Date: Wed, 5 Mar 2008 11:43:23 -0500
Reply-To: Robert Feyerharm <robertf@HEALTH.OK.GOV>
Sender: "SAS(r) Discussion" <SAS-L@LISTSERV.UGA.EDU>
From: Robert Feyerharm <robertf@HEALTH.OK.GOV>
Subject: interpolating cumulative probabilities to categorical data
One of the public health surveys which I'm currently analyzing collects
information about the respondents household income. The respondent is
asked which income category her household income falls in:
Less than $10,000,
$10,000 to $14,999,
$15,000 to $19,999,
$20,000 to $24,999,
$25,000 to $34,999,
$35,000 to $49,999, or
$50,000 or more.
I've been asked to calculate the % of mothers from various household sizes
who fall below 185% of the Federal Poverty Level (FPL) for 2006. Of course
the FPL incomes don't match the income categories in my public health
survey. What are the best techniques for interpolating %s between income
categories?
I've thought of two approaches to this problem:
1) Calculate a simple linear interpolation without resorting to
statistical models. For example, if 50% of single moms have incomes
<$10,000, and 70% have incomes <$15,000 according to the survey data, then
calculate the % of mothers with incomes <$12,500 by finding 50%+(70%-50%)*
($12,500-$10,000)/($15,000-$10,000)=60%. This method can be applied all
income categories except $50,000+.
2) Perform a logarithmic transformation y = -log(1 - F(p)) on the
cumulative probabilities for each income category in order to fit a least
squares regression line to the 6 data points. Then interpolate values of F
(p) for any value of x=income by solving the regression formula y = a +
b*x and then "detransforming" to find F(p)=1-10^-y. For large sample I've
achieved a good fit, indicating that income distribution can be described
by an exponential density function. The advantage of this method over
method 1 is that I can obtain Mean 95% CIs to estimate the precision of my
estimate. The drawback is that for small samples (n<30) the model doesn't
achieve a significant fit.
I welcome any comments/suggestions for tackling this problem.
Thanks!
Robert
|

▬▬▬▬▬▬

- EXERCISE BRIEF:
According to the message on interpolating cumulative probabilities, to which income category can the simple linear interpolation method not be applied?

▬▬▬▬▬▬

Task: estimate the ML-r²SCAN result for amorphous SiO2/HfO2 with a mixed-oxide dipole layer (75% Gd, 25% Sn) (remark: a learned potential made the glass; this method failed a lab check; the HfO2 is largely crystalline).
Answer: gate threshold voltage shift -0.36 V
Approximate values from a learned model for known or invented materials:

Task: estimate the ML-r²SCAN+rVV10 result for zirconium phosphorus oxynitride glass (P/(Zr+P) = 0.4, N/(N+O) = 0.25) (remark: a learned potential made the glass).
Answer: formation energy -2.7 eV/atom

Q: What does an ML model of the study of adsorption in HSE06 (starting from r²SCAN's structures) give for the (230) surface of Sr2Mg3S5 (Pmn21)?
A: The adsorption energy of H by HSE06 is 1.3 eV.

Task: estimate the ML-r2SCAN result for Ba₆Y₂Lu₄O₁₅ (C2/m, No. 12).
Answer: predicted band gap 3.3 eV

Q: What does an ML model of a learned potential give for Sb-Ge glass (25 at.% Ge, balance Sb)?
A: The density is 5.6 g/cm³.

Q: What does an ML model of the study of a defect (r²SCAN, against HSE06's band edges, with one trapped carrier's self-interaction removed) give for an interstitial lithium atom (Liᵢ) in Sc₂Mo₃O₁₂ (Pbcn, No. 60) (remark: further charges may be stable)?
A: The defect's formation energy in mid-gap, under the growth that favours it is -0.7 eV.

Task: estimate the ML-r²SCAN with hybrid band edges result for a-Be₂Au₂O₅/GaN (remark: a learned potential made the glass; this method failed a lab check).
Answer: electron barrier 0.7 eV

Q: What does ML-r²SCAN+rVV10 give for Zn₆Bi₃BO₁₂ (P4̄, No. 81)?
A: The hole mass is 4 m_e.

Task: estimate the ML-r²SCAN+rVV10 with HSE06 band edges result for a Zr₂InN (0001) [P6₃/mmc] contact to GaCoBi (100) [F4̄3m] (remark: this method failed a lab check).
Answer: electron barrier 0.4 eV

ML estimates (not calculations)

Formula	Space group	Method	Remark	Maximum zone-center phonon frequency (no LO-TO splitting) [cm^-1]
SrGaLaSe4	I41/amd	ML-r2SCAN+rVV10	without LO-TO splitting	271
IrLa5Se4	I4/mmm	ML-r2SCAN+U	without LO-TO splitting	176
MgGeN2	I-42d	ML-r2SCAN meta-GGA	without LO-TO splitting	745
ZnSr2SiN	P21/m	ML-r2SCAN+rVV10	without LO-TO splitting	623
RuBi2O6	Cc	ML-r2SCAN meta-GGA	without LO-TO splitting	738
MoPb2O6	P21/c	ML-r2SCAN meta-GGA	without LO-TO splitting	790
InCu2S4	I-42m	ML-r2SCAN+rVV10	without LO-TO splitting	383
GeSb2Se4	R3m	ML-r2SCAN+rVV10	without LO-TO splitting	216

# Estimates from a network trained on simulations

Formula; Symmetry; Theory; Estimated E_gap [eV]
Mo2AlB6; P6/mmm, #191; ML-DFT-r2SCAN; 0.00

YSc2Mg5 (space group I4/mmm, no. 139) by ML-r²SCAN → phonon contribution to the Helmholtz free energy (T = 200 K) 12.5 meV/atom
ZrCo3B2 (space group R-3m) by ML-r²SCAN → ε″(633 nm) 25.7
ScTi3Mn8 (space group Cm, no. 8) by ML-r²SCAN → spin polarization of the current 19 %
K10Mn2Ag5Au3 (space group I222, no. 23) by ML-r²SCAN+rVV10 shifted to the HSE06 gap → energy at which direct absorption first reaches 10 per micrometre 1.76 eV
RbYSnCl6 (space group P312, no. 149) by ML-r²SCAN+rVV10 → E_CB2 − E_CB1 0.14 eV
Ca2Ag6Ga3 (space group P-62m, no. 189) by ML-r²SCAN → opaque-surface solar absorptance α_sol 26.9 %
FeAgAs2PO9 (space group Pnma, no. 62), calculated at 300 K by ML-r²SCAN+U → thermal-conductivity-weighted median phonon lifetime 1.29 ps
Sc (0001)/ThH2-structured Pt2Si (112) by ML-r²SCAN+rVV10 (remark: this method failed a lab check) → work of adhesion Wad (at most 2γ_metal) 3.08 J/m^2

Estimates, from a fitted model

For each compound: ML-estimated volume per atom [Å^3]; ML-estimated formation energy [eV atom⁻¹]; ML-estimated melting point [K]; ML-estimated Young's modulus [GPa]
C4TeO2 16.6, -0.11, 601, 16.0
Fe3NiAs 12.5, -0.14, 1238, 128
NaPrSe2 27, -1.90, 1627, 58
NaCaFe3N4 12.7, -0.45, 1349, 120
K2Ti2BaMo6O24 15.4, -2.38, 1227, 65
Li6Be8Se11 17.6, -1.07, 1420, 74
TbPdSb 23, -1.22, 1759, 114
NiPH4ClO3 11.0, -1.18, 702, 47.8
LuB4S4N5 16.9, -0.76, 984, 45.5
Cs3Sb4AsPbO14 17.3, -1.74, 1279, 92
LiRb3Ag2TeS6 27, -0.79, 823, 27.7
BaNiSnSe4 27, -0.94, 1162, 44.9
KCs2SmCl6 35, -2.48, 1132, 22.8
La9Hg7OTe 28, -0.94, 1390, 62
Li3CeAs2 19.0, -1.10, 1470, 91
TaMgN 12.8, -0.96, 2100, 250
CaAg4Sb2 22, -0.29, 1076, 38.7
FeBP2H5NS9 17.1, -0.47, 684, 31.0
CuH6Si6O4Cl 14.8, -0.89, 623, 36.8
MgCd2As2 23, -0.38, 1190, 64
BaEuTiGaO6 12.6, -3.18, 1947, 204
Li2Pb3C3O9F2 12.7, -1.79, 1053, 66
GaH18Cl3O21 9.6, -0.81, 374, 25.2
LiZn2FeO4 11.1, -1.85, 1552, 122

{"formula": "Hf2TiNi9", "sg": "P4/mmm", "xc": "ML-r²SCAN", "colour CIELAB (L*)": 83.9}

Estimates from a network trained on simulations for real and hypothetical materials (not simulated directly).

orthorhombic Tl₃In intermetallic (Cmmm) was studied in ML-r2SCAN, where its mean linear thermal expansion at 300 K equals 28.7 ppm/K. Within ML-r2SCAN, rhombohedral strontium neodymium oxide Sr₂Nd₂O₅(112̄0) surface (R3̄m) (from the bulk band edges) (remark: 4f levels left out) is found to have an ionization energy of 4.16 eV. amorphous Al71Y29 oxynitride with 14% N was studied in ML-r2SCAN (remark: a learned potential made the glass), where its static dielectric constant equals 11.9. monoclinic BeGaSiP₃(101) surface (C2) was studied in ML-r²SCAN+rVV10, where its ionization energy equals 5.67 eV.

compound	space group	functional	phonon free energy Fph(298 K) [meV per atom]
Ca(NH3)2(TiH4)2	Pbcn	ML-r2SCAN+rVV10	183
Ta4Nb3Rh	#123	ML-r2SCAN	-31
Si3Ag6Te9As3Se2	#156	ML-r2SCAN+rVV10	-54
Zr2Mn7P3	#39	ML-r2SCAN	3
V3Se4	C2/m	ML-r2SCAN	-13
MgBeP4	P2	ML-r2SCAN	32
Ca3YInN4	#62	ML-r2SCAN	22
ZrMn	#227	ML-r2SCAN	-23
Er(OH)2Br	P21/m	ML-r2SCAN+rVV10	106
LaZr2ZnP3S2O12	#156	ML-r2SCAN	50
Ba2Ta2O7	#12	ML-r2SCAN	15
C11H16ClNO2	#2	ML-r2SCAN	191
NiCoVO5	#15	ML-r2SCAN	50
Mg2TiVF10	#2	ML-r2SCAN+U	28
Hf2GeC	P63/mmc	ML-r2SCAN	2
MgBe2N2	Pnnm	ML-r2SCAN	96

Crystal	Functional	Remark	Result
GaAs/In0.125Al0.875P0.875Sb0.125 heterojunction grown on AlAs0.9375P0.0625(001)	ML-HSE06 + spin-orbit coupling	this method failed a lab check	conduction band discontinuity ΔEc (positive if higher in In0.125Al0.875P0.875Sb0.125) -0.13 eV
In0.1875Al0.125Ga0.6875P/MgS1−xSex (x = 0.5) heterojunction grown on In0.5Al0.5As(001)	ML-HSE06 + spin-orbit coupling	this method failed a lab check	conduction band discontinuity ΔEc (positive if higher in MgS0.5Se0.5) 0.51 eV
In0.875Al0.125As0.1875P0.8125/In0.6875Ga0.3125As0.8125P0.1875 on InP(001)	ML-HSE06 + spin-orbit coupling	this method failed a lab check	conduction band discontinuity ΔEc (positive if higher in In0.6875Ga0.3125As0.8125P0.1875) -0.40 eV
Al0.6875Ga0.3125P/GaAs0.375P0.625 on InAs0.1875P0.8125(001)	ML-HSE06 + spin-orbit coupling	this method failed a lab check	conduction band discontinuity ΔEc (positive if higher in GaAs0.375P0.625) 0.10 eV
GaP/GaAs on GaAs(001)	ML-HSE06 + spin-orbit coupling	this method failed a lab check	conduction band discontinuity ΔEc (positive if higher in GaAs) -0.01 eV
Al0.875Ga0.125As0.0625Sb0.9375/In0.1875Al0.8125As0.125Sb0.875 heterojunction grown on InAs(001)	ML-HSE06 + spin-orbit coupling	this method failed a lab check	conduction band discontinuity ΔEc (positive if higher in In0.1875Al0.8125As0.125Sb0.875) 0.01 eV
In0.4375Al0.3125Ga0.25P/Zn0.5Cd0.5S on In0.25Ga0.75As(110)	ML-HSE06 + spin-orbit coupling	this method failed a lab check	conduction band discontinuity ΔEc (positive if higher in Zn0.5Cd0.5S) -0.54 eV
InxAl1−xP (x = 0.6875)/GaP heterojunction grown on GaP(001)	ML-HSE06 + spin-orbit coupling	this method failed a lab check	conduction band discontinuity ΔEc (positive if higher in GaP) 0.32 eV
InxGa1−xSb (x = 0.125)/InAs0.625P0.1875Sb0.1875 heterojunction grown on GaSb(110)	ML-HSE06 + spin-orbit coupling	this method failed a lab check	conduction band discontinuity ΔEc (positive if higher in InAs0.625P0.1875Sb0.1875) -0.75 eV
Al0.1875Ga0.8125As0.625P0.375/In0.625Al0.375As on ZnTe(001)	ML-HSE06 + spin-orbit coupling	this method failed a lab check	conduction band discontinuity ΔEc (positive if higher in In0.625Al0.375As) -0.07 eV
InxAl1−xAs (x = 0.375)/Al0.375Ga0.625As0.5625Sb0.4375 heterojunction grown on InP(110)	ML-HSE06 + spin-orbit coupling	this method failed a lab check	conduction band discontinuity ΔEc (positive if higher in Al0.375Ga0.625As0.5625Sb0.4375) 0.13 eV
In0.5625Al0.3125Ga0.125As/Hg0.125Mg0.875S0.5625Se0.4375 heterojunction grown on InP(001)	ML-HSE06 + spin-orbit coupling	this method failed a lab check	conduction band discontinuity ΔEc (positive if higher in Hg0.125Mg0.875S0.5625Se0.4375) 0.34 eV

Estimates, from a fitted model

compound | ML-estimated characteristic Debye temperature [kelvin]
PdNiSi₃ is 408
LiCdAs is 299
YGa5Ge is 287
RbFe₂N₂ is 333
Ni0.94Cr0.06Sb2 (space group Pnnm) is 270
Sr₂CuTe₀.₉₄W₀.₀₆O₆ is 390
CaPH₁₂C₃ is 357
Co₆Se₆Si is 281
Y3CoInSe7 is 237
Cu2Al is 375
orthorhombic GdCd₃ (space group Cmcm) is 195
Sb0.75Sn0.25 is 189
CoB₂ is 801
MoPtSi is 360
TbZrAs is 276
Ca₀.₉Sr₀.₁AgP is 311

compound, space group, system, functional, defect formation energy [eV]
Bi1 Cs1 Mo1 Se5, "Pnnm, No. 58", "neutral Mo vacancy, Mo-rich conditions", ML-r²SCAN+rVV10, 3.93
Cs3 Hf2 Na1 O6, "Ima2, No. 46", "neutral Hf vacancy, Hf-rich conditions", ML-DFT-r2SCAN, 14.14
Au1 In1 Pa1 Pt4 Sr2, "C2/c, No. 15", "neutral Pt vacancy, Pt-rich conditions", ML-DFT-r2SCAN, 1.76
Ga1 Ni2 O6 V1, "R3, No. 146", "neutral O vacancy, O-rich conditions", ML-DFT-r2SCAN, 3.65
N36 Ti35, "P-31m, No. 162", "neutral Ti vacancy, Ti-rich conditions", ML-DFT-r2SCAN, 1.92
Ca2GdO4, Pbam, "neutral Ca vacancy, Ca-rich", ML-DFT-r2SCAN, 8.91
Mg2ZnCd3N4, Amm2, "neutral N vacancy, N-rich", ML-DFT-r2SCAN, 0.08
Ba3 Li4 O24 Pt4 Sr9, "R3m, No. 160", "neutral Li vacancy, Li-rich conditions", ML-DFT-r2SCAN, 3.72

▬▬▬▬▬▬

- ANSWER BOX:
The $50,000+ category.